6.   Prepayment. This
Note may be prepaid, in whole or in part, at any time or times without premium or penalty. All amounts prepaid by the Company to Lender
shall be available for re-advancement.

 

7.   Events
of Default. Each of the following shall constitute an “Event of Default” hereunder:

 

The Company fails to make
any payment of principal or interest when due under this Note;

 

The Company assigns this Note
without Lender’s consent, or

 

The Company (i) applies for
or consents to the appointment of a receiver, trustee or liquidator of itself or any of its property, (ii) admits in writing its inability
to pay debts as they mature, (iii) makes a general assignment for the benefit of creditors, (iv) is adjudicated bankrupt or insolvent,
(v) files a voluntary petition in bankruptcy or a petition or an answer seeking reorganization or an arrangement with creditors or to
take advantage of any bankruptcy, reorganization, insolvency, readjustment of debt, dissolution or liquidation law or statute, or an answer
admitting the material allegations of a petition filed against it in any proceeding under any such law, or (vi) takes any action for the
purpose of effecting any of the foregoing:

 

Any order, judgment or decree
is entered by any court of competent jurisdiction (i) approving a petition seeking reorganization of the Company or all or a substantial
part of the assets of the Company, or (ii) appointing a receiver, sequester, trustee or liquidator of the Company or any of its property,
and such order, judgment or decree continues unstayed and in effect for a period of sixty (60) days or more.

 

8.   Remedies
Upon Default. Upon the occurrence of any Event of Default (a) the entire unpaid principal balance hereunder plus all interest
accrued thereon shall, at the option of Lender, become due and payable immediately without presentment, demand, notice of nonpayment,
protest, notice of protest or other notice of dishonor, all of which are hereby expressly waived by the Company.

 

9.   Remedies
Cumulative.
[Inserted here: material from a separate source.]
{"formula": "Au₂Se", "sg": "P6₃/mmc, no. 194", "xc": "ML-r²SCAN", "room-temperature resistivity [μΩ·cm]": 48}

No right or remedy conferred upon or reserved to Lender under this Note, or now or hereafter existing at law or in
equity or by statute or other legislative enactment, is intended to be exclusive of any other right or remedy, and each and every such
right or remedy shall be cumulative and concurrent, and shall be in addition to every other such right or remedy, and may be pursued singly,
concurrently, successively or otherwise, at the sole discretion of Lender, and shall not be exhausted by any one exercise thereof but
may be exercised as often as occasion therefore shall occur. 

 

10. No Conversion.   The
principal amount of this Note and any accrued interest may not be converted into shares of the Company’s capital stock.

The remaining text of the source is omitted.